START Passage to read

These artists have discovered what could be the first serious business model for music in the post-Napster era. The old way of doing things, which counted on a few blockbusters to finance dozens of expensive failures, is yielding little besides a decline in major label revenue. By contrast, "MySpace bands," as the site's publicist refers to them, keep production and promotion costs as low as possible. They give away their best two or three songs as downloads or streams and use social networking and email blasts to reach an audience hungry for new music. Converts become zealots, more than making up for any lost CD revenue through sales of concert tickets, T-shirts, messenger bags, hoodies, posters, and bumper stickers. With little fanfare, these groups are creating a new middle class of popular music: acts that can make a full-time living selling only a modest number of discs, on the order of 50,000 to 500,000 per release.

For this generation of musicians, the mass market and the hit-making apparatus it supports are relics of a bygone age. The new reality is that their audience isn't listening to radio or vegging out in front of MTV. The audience is online.

Tom Anderson wasn't much interested in the Web when he graduated from UC Berkeley in 1997 with a double major in English and rhetoric. He moved to San Francisco and started an alternative rock band called Swank. It barely lasted a year, and hardly anyone noticed when it broke up. Still, the experience left a deep mark on Anderson. There was a stark division between rock haves and have-nots. Bands were either on magazine covers and all over the radio or completely invisible. "I saw how hard it was for even really talented bands to reach an audience," he says. At the time he was standing right in the middle of the dotcom boom. Like a lot of people, he thought the Internet could change the way bands connected with their fans. "I just didn't know how," he says.

But Anderson's interests extended beyond the Internet or music. After a long trip to Taiwan, he returned to California in 1999 to pick up a master's in film studies at UCLA. During his first week at school, he was in the computer lab checking his class schedule when he saw an ad for "I logged on to find a girl," he says. "But I wound up being more intrigued by the idea that people could connect over the Net for all kinds of reasons."

END Passage to read

In one to three sentences, please explain how "MySpace bands" in the passage about online music can make up for lost CD revenue after giving away their best two or three songs.

START Excerpted records

DFT results

We ran PET-OMAD-S (machine-learned potential) on InAl4P4Sb in No. 160 and found that its VRH shear modulus G is 18.39 GPa, its modulus of elasticity (Hill average) is 50.78 GPa, its C11 is 110.6 GPa, its C12 is 56.99 GPa, its C13 is 41.52 GPa and its C33 is 135.3 GPa. When BaMgAsH in P4/nmm is calculated with SevenNet-0 (machine-learned potential), the VRH shear modulus G is 20.12 GPa, the modulus of elasticity (Hill average) is 51.83 GPa, the C11 is 86.73 GPa, the C12 is 30.06 GPa, the C13 is 28.61 GPa and the C33 is 42.57 GPa. We ran rigid-ion Morse (force field) on Mg7NiO8 in P4/mmm and found that its VRH shear modulus G is 103.2 GPa, its modulus of elasticity (Hill average) is 258.1 GPa, its C11 is 303.4 GPa, its C12 is 106.8 GPa, its C13 is 106.7 GPa and its C33 is 303.6 GPa. We ran r²SCAN on KBiZr2O6 in No. 146 and found that its VRH shear modulus G is 65.18 GPa, its modulus of elasticity (Hill average) is 161.1 GPa, its C11 is 211.5 GPa, its C12 is 77.79 GPa and its C13 is 47.31 GPa. When Zr2Cr2CN3 in Imm2 is calculated with SevenNet-l3i5 (machine-learned potential), the VRH shear modulus G is 62.63 GPa, the modulus of elasticity (Hill average) is 170.7 GPa, the ν_VRH is 0.363, the longitudinal wave speed cL in a polycrystal is 6.663 km s⁻¹, the polycrystalline transverse sound velocity is 3.092 km s⁻¹ and the Debye temperature derived from elastic moduli is 469.2 K. When Zr2Co3Ni in No. 166 is calculated with SevenNet-l3i5 (machine-learned potential), the VRH shear modulus G is 50.47 GPa, the modulus of elasticity (Hill average) is 138.2 GPa, the C11 is 256.4 GPa, the C12 is 142.1 GPa, the C13 is 133.0 GPa and the C33 is 252.7 GPa. We ran PET-OMat-S (machine-learned potential) on TiPtAl2 in P4/mmm and found that its VRH shear modulus G is 52.12 GPa, its modulus of elasticity (Hill average) is 138.0 GPa, its C11 is 178.0 GPa, its C12 is 98.81 GPa, its C13 is 117.9 GPa and its C33 is 153.1 GPa. When Hf4Pt3Ag in No. 6 is calculated with SevenNet-0 (machine-learned potential), the VRH shear modulus G is 24.21 GPa, the modulus of elasticity (Hill average) is 68.35 GPa, the ν_VRH is 0.412, the longitudinal wave speed cL in a polycrystal is 3.265 km s⁻¹, the polycrystalline transverse sound velocity is 1.264 km s⁻¹ and the Debye temperature derived from elastic moduli is 159.1 K. When Ba3Ga2Ge2 in No. 71 (on the lattice of Ba3Al2Ge2) is calculated with PET-MAD-S 1.6 (machine-learned potential), the VRH shear modulus G is 21.34 GPa, the modulus of elasticity (Hill average) is 52.61 GPa, the ν_VRH is 0.233, the longitudinal wave speed cL in a polycrystal is 3.442 km s⁻¹, the polycrystalline transverse sound velocity is 2.031 km s⁻¹ and the Debye temperature derived from elastic moduli is 211.1 K. We ran PET-OMat-S (machine-learned potential) on V4ZnSnC2 in No. 187 and found that its VRH shear modulus G is 91.11 GPa, its modulus of elasticity (Hill average) is 225.7 GPa, its C11 is 274.0 GPa, its C12 is 85.80 GPa, its C13 is 83.17 GPa and its C33 is 246.1 GPa. We ran N12 on ZnB2GeN4 in No. 121 and found that its VRH shear modulus G is 181.3 GPa, its modulus of elasticity (Hill average) is 442.8 GPa, its C11 is 412.4 GPa, its C12 is 166.6 GPa and its C13 is 180.3 GPa. When MgZrTe2 in No. 194 is calculated with PET-OMat-S (machine-learned potential), the VRH shear modulus G is 37.72 GPa, the modulus of elasticity (Hill average) is 93.58 GPa, the C11 is 106.2 GPa, the C12 is 32.58 GPa, the C13 is 41.91 GPa and the C33 is 95.48 GPa. We ran SevenNet-l3i5+D3(BJ) (machine-learned potential) on Rb5RhTeO2 in No. 123 and found that its VRH shear modulus G is 8.63 GPa, its modulus of elasticity (Hill average) is 22.45 GPa, its C11 is 35.64 GPa, its C12 is 5.50 GPa, its C13 is 10.00 GPa and its C33 is 51.06 GPa. When LiBa2CuAs2 in P-6m2 is calculated with N12, the VRH shear modulus G is 30.82 GPa, the modulus of elasticity (Hill average) is 75.01 GPa, the C11 is 90.09 GPa, the C12 is 22.64 GPa and the C13 is 26.19 GPa. We ran EAM (force field) on Ti3Ni2Cu in P-3m1 and found that its VRH shear modulus G is 40.30 GPa, its modulus of elasticity (Hill average) is 109.1 GPa, its C11 is 217.7 GPa, its C12 is 91.41 GPa, its C13 is 64.79 GPa and its C33 is 245.1 GPa. We ran SevenNet-l3i5 (machine-learned potential) on Cr5Cu in No. 123 and found that its VRH shear modulus G is 55.12 GPa, its modulus of elasticity (Hill average) is 151.0 GPa, its C11 is 222.5 GPa, its C12 is 168.2 GPa, its C13 is 170.5 GPa and its C33 is 299.9 GPa.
First-principles data

GFN1-xTB (tight binding) run on ordered MoS0.75Se1.25 in #6 (remark: doubtful: it relaxed to a cell whose proportions differ from the given one's by over 8%) finished: hole conductivity effective mass (directional harmonic mean) = 1.185 m₀
r2SCAN run on SnSi5C6 in #5, under 15 GPa pressure finished: hole conductivity effective mass (directional harmonic mean) = 0.543 m₀
PBE+D3(BJ) run on Li2GeTeO6 in R3, -1.5% biaxial strain in the (11-20) plane, other dimensions held (remark: doubtful) finished: hole conductivity effective mass (directional harmonic mean) = 1.960 m₀
rev-vdW-DF2 run on GeBiSbSe4 in #160 (remark: doubtful: the gap is so narrow that the bands may be inverted) finished: hole conductivity effective mass (directional harmonic mean) = 0.302 m₀
PBE run on HfZrSi2O8 in #119, +1.2% [100] uniaxial strain finished: hole conductivity effective mass (directional harmonic mean) = 2.277 m₀, elastic strain energy = 1.488 meV/atom, uniaxial stress (tension positive) = 3.888 GPa
PBEsol run on B3Sb2As in #44 finished: hole conductivity effective mass (directional harmonic mean) = 0.217 m₀
PBE run on InBPSb in R3m, at 3 GPa finished: hole conductivity effective mass (directional harmonic mean) = 0.176 m₀
LDA run on WMo3O12 in Pm, +0.5% biaxial strain in the (001) plane finished: hole conductivity effective mass (directional harmonic mean) = 1.726 m₀
PBE run on SnLaSbTe4, two-dimensional crystal finished: hole conductivity effective mass (directional harmonic mean) = 0.292 m₀
PBE run on YAlPAs in #160 finished: hole conductivity effective mass (directional harmonic mean) = 0.398 m₀
PBE run on GeTeO4 in #65 finished: hole conductivity effective mass (directional harmonic mean) = 0.564 m₀
LDA run on ordered WS1.75Te0.25 in #156 (remark: doubtful: the gap is so narrow that the bands may be inverted) finished: hole conductivity effective mass (directional harmonic mean) = 0.929 m₀
PBEsol run on Ti2N2O in Cmc21 (remark: doubtful) finished: hole conductivity effective mass (directional harmonic mean) = 1.791 m₀
PBEsol run on CdZnIn4O8 in #216 (remark: doubtful) finished: hole conductivity effective mass (directional harmonic mean) = 3.624 m₀
LDA run on ordered Cd0.5Zn0.5S in #8, -0.5% [001] uniaxial strain finished: hole conductivity effective mass (directional harmonic mean) = 0.332 m₀, elastic strain energy = 0.121 meV/atom, uniaxial stress (tension positive) = -0.362 GPa
PW91 run on Li2NbAsO6 in #146 (remark: doubtful) finished: hole conductivity effective mass (directional harmonic mean) = 2.692 m₀
revPBE run on Ga2AlP2Sb in #44 finished: hole conductivity effective mass (directional harmonic mean) = 0.200 m₀
r2SCAN run on KLaTi2O6 in #123 (remark: doubtful) finished: hole conductivity effective mass (directional harmonic mean) = 1.412 m₀
r2SCAN+rVV10 run on Rb4Pd3Ni3S8 in C2, +2% biaxial strain in the (001) plane, other dimensions held (remark: doubtful) finished: hole conductivity effective mass (directional harmonic mean) = 2.623 m₀
PBEsol run on Cs3Rb2Br2I3 in #139, +1.6% [001] uniaxial strain finished: hole conductivity effective mass (directional harmonic mean) = 1.070 m₀, elastic strain energy = 0.885 meV/atom, uniaxial stress (tension positive) = 0.367 GPa
mBJ run on MnI2 in #12, +3.6% [010] uniaxial strain (remark: doubtful) finished: hole conductivity effective mass (directional harmonic mean) = 1.178 m₀
PBE run on YIn2GaO6 in #146, +2% [1-100] uniaxial strain (remark: doubtful) finished: hole conductivity effective mass (directional harmonic mean) = 1.828 m₀
PBEsol run on Y3Sc2InN6 in #156 finished: hole conductivity effective mass (directional harmonic mean) = 0.423 m₀
PBEsol run on GeSi2N4 in #9, biaxial ε∥ = -0.75%, (001) plane (remark: doubtful) finished: hole conductivity effective mass (directional harmonic mean) = 1.374 m₀
LDA run on zinc-blende InP, +0.75% [110] uniaxial strain finished: hole conductivity effective mass (directional harmonic mean) = 0.112 m₀, elastic strain energy = 0.305 meV/atom, uniaxial stress (tension positive) = 0.691 GPa [experiment: unstrained InP (sphalerite, F-43m): hole mass = 0.4 m_e]
PBE run on GaAlPSb in #24, applied [100]–[001] shear of +1.8% finished: hole conductivity effective mass (directional harmonic mean) = 0.145 m₀, elastic strain energy = 1.153 meV/atom, τ = 0.811 GPa
PBE run on MgCdZn2O4 in #160 finished: hole conductivity effective mass (directional harmonic mean) = 0.580 m₀
PBE run on ScInGa2O6 in P-3m1 finished: hole conductivity effective mass (directional harmonic mean) = 2.207 m₀, G_VRH = 76.80 GPa, Hill-averaged Young's modulus = 200.7 GPa, elastic stiffness c11 = 267.6 GPa, elastic stiffness c12 = 134.2 GPa
PBE run on PbSiO4 in #20 (remark: doubtful) finished: hole conductivity effective mass (directional harmonic mean) = 3.709 m₀
PBEsol run on ZrSi5C6 in P3m1 finished: hole conductivity effective mass (directional harmonic mean) = 0.274 m₀
r2SCAN run on Cd3SiGe2N6 in C2/m, on the lattice of Zn3SiGe2N6 (remark: doubtful) finished: hole conductivity effective mass (directional harmonic mean) = 0.583 m₀
PBEsol run on NaTlZn2F6 in #25 (remark: doubtful) finished: hole conductivity effective mass (directional harmonic mean) = 1.528 m₀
DFT results

Formula; Space group; Case; Functional; Result; measured
Tl2EuTe2 (thallium europium telluride); P-3m1, No. 164; -; r2SCAN; "ρ_calc 7.16 g/cm³; energy relative to competing phases 18 meV/atom; E_coh 3.16 eV per atom"; -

END Excerpted records

## Solution for this exercise
The free songs, along with social networking and email blasts, reach an audience hungry for new music, and converts become zealots. Sales of concert tickets, T-shirts, messenger bags, hoodies, posters, and bumper stickers then more than make up for any lost CD revenue.